Derivatives

What

The derivative of f(x) measures how much f changes when x changes by a tiny amount. It’s the slope of the function at a point.

f(x) = x²  →  f'(x) = 2x

At x=3, the slope is 6: a small increase in x increases f by about 6× that amount.

Why it matters

  • Loss functions: the derivative tells you which direction to adjust weights to reduce error
  • Gradient descent: take the derivative → step in the opposite direction → repeat
  • Learning rate: how big a step to take along the derivative

Training a model = finding the input (weights) that minimizes the output (loss) by following derivatives.

Key ideas

  • Power rule: d/dx(xⁿ) = n·xⁿ⁻¹
  • Sum rule: d/dx(f + g) = f’ + g’
  • Product rule: d/dx(f·g) = f’·g + f·g’
  • Quotient rule: d/dx(f/g) = (f’·g - f·g’) / g²
  • Chain rule preview: d/dx(f(g(x))) = f’(g(x)) · g’(x) — see Chain Rule for the full story
  • Local minimum: where f’(x) = 0 and f”(x) > 0

MSE loss derivative — a practical example

Mean squared error for one sample: L = (y - y_hat)². Take the derivative w.r.t. the prediction:

dL/d(y_hat) = -2(y - y_hat)

This tells you: if your prediction is too low (y > y_hat), the gradient is negative, so gradient descent pushes y_hat up.

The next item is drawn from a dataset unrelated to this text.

1. tetragonal PbB2Se4 [I422, no. 97], (100) surface plane, 7.4 Å thick: DFT (PBEsol) ionization potential 5.52 eV
2. orthorhombic rubidium antimonide (RbSb) [P2_12_12_1, no. 19], (001) surface plane, 12.7 Å thick: r2SCAN meta-GGA ionization potential 2.24 eV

Exactly what you want.

import numpy as np
y = 5.0
y_hat = 3.0
grad = -2 * (y - y_hat)   # -4.0 — negative means "increase y_hat"

Second derivatives

The second derivative f”(x) tells you how the slope itself is changing — it measures curvature (concavity).

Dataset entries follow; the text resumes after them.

Simulation summary

According to r2SCAN+D3(BJ), trigonal ordered AlSe₀.₇₅S₀.₂₅ (P3m1, No. 156) (biaxially strained by +2.4% in the (0001) plane, cell otherwise fixed) has a calculated band gap of 1.44 eV.

According to WC, monoclinic NiPdPt₂Si₄ (Pm, No. 6) has a calculated band gap of 0.00 eV.

According to DFT (PBEsol), tetragonal N₂SSeSn (I4̄m2, No. 119) has a density ρ of 5.556 g/cc, a mean NN distance of 2.105 Å, an a-axis length of 3.556 Å, a cell length c of 12.19 Å and an average distance from the Sn site to its 4 nearest neighbors of 2.074 Å.

At the PBE+D3(BJ) level, orthorhombic ordered Mo₀.₇₅W₀.₂₅S₂ (Imm2, No. 44) (-0.75% [001] uniaxial strain) shows a calculated band gap of 0.80 eV.

At the DFT (PBEsol) level, cubic CuHfLa₂S₆ (Fm3̄m, No. 225) shows a V/N of 21.0 Å3/atom.

According to DFT (PBEsol), 8H-SiC (P63mc) (+3% biaxial strain in the (10-10) plane) has a me* of 0.38 m0. In the lab, unstrained SiC (alpha, wurtzite, P63mc) shows an electron mass of 0.6 m_e (300 K).

At the PBE+D3(BJ) level, HfVS4 (P-3m1) (+2% biaxial strain in the (0001) plane) shows a V/N of 19.5 Å3/atom.

At the DFT-LDA level, tetragonal BiIn (P4/nmm, No. 129) (remark: doubtful) shows a total density of states (TDOS) at EF of 0.197 states/eV per atom and an avg. Fermi velocity vF of 7.627 10⁵ m/s.

At the rSCAN level, hexagonal MoSe₂Te₂W (P6̄m2, No. 187) shows a directionally averaged hole effective mass (harmonic mean) of 0.625 m0.

According to PBE+D3(BJ), Hf4S5Te3 (Pm) (-1.5% uniaxial strain along [010]) has an a-axis length of 6.404 Å, a cell length b of 3.647 Å, a cell length c of 12.54 Å, a density ρ of 7.129 g/cc, a mean NN distance of 2.608 Å and a shortest Hf–X distance (X in the first shell) of 2.499 Å.

According to revPBE, orthorhombic HfN₄Ti₂Zr (Pmmm, No. 47) has a calculated band gap of 0.00 eV.

According to HSE06 hybrid DFT, monoclinic AsGa₄PSb₂ (Cm, No. 8) ((001) in-plane biaxial strain of -0.8%) has a calculated minimum direct band gap of 1.065 eV.

At the HSE06@PBE level, orthorhombic ordered GaP₀.₅As₀.₅ (Pmn2₁, No. 31) (biaxially strained by +2% in the (001) plane, cell otherwise fixed) shows a calculated minimum direct band gap of 1.570 eV. Experiment gives GaP0.5As0.5 (alloy, F-43m) a smallest direct gap of 2.04 eV (polycrystal, 1e+17 carriers per cm³, 300 K, electroreflectance).

According to SCAN, wurtzite BP (P6₃mc, No. 186) ((0001) in-plane biaxial strain of -0.5%) (remark: without LO-TO splitting) has a highest phonon wavenumber at q = 0 (without LO–TO splitting) of 834 1/cm. In the lab, unstrained BP (zinc blende, F-43m) shows a highest zone-centre phonon of 794 cm⁻¹ (300 K, Raman scattering).

According to DFT (PBE), tetragonal ordered Hf₀.₂₅Zr₀.₇₅Se₂ (P4̄2m, No. 111) has a density ρ of 6.217 g/cc, a mean NN distance of 2.687 Å, an a-axis length of 6.605 Å, a cell length c of 6.637 Å and an average distance from the Se site to its 2 nearest neighbors of 2.752 Å.

At the DFT (PBEsol) level, tetragonal Pd₂Si₂Y (I4/mmm, No. 139) (in the YNi₂Si₂ lattice) shows a mean NN distance of 2.401 Å and an average distance from the Pd site to its 4 nearest neighbors of 2.341 Å.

  • f”(x) > 0: function curves upward (concave up) — you’re at or near a minimum
  • f”(x) < 0: function curves downward (concave down) — you’re at or near a maximum
  • f”(x) = 0: inflection point — curvature changes direction

In optimization, second derivatives tell you whether a critical point (f’=0) is actually a minimum. In higher dimensions, the matrix of all second derivatives is the Hessian — see Partial Derivatives.

Second-order methods like Newton’s method use f” to pick better step sizes, but they’re expensive for large models, so most deep learning sticks to first-order (just the gradient).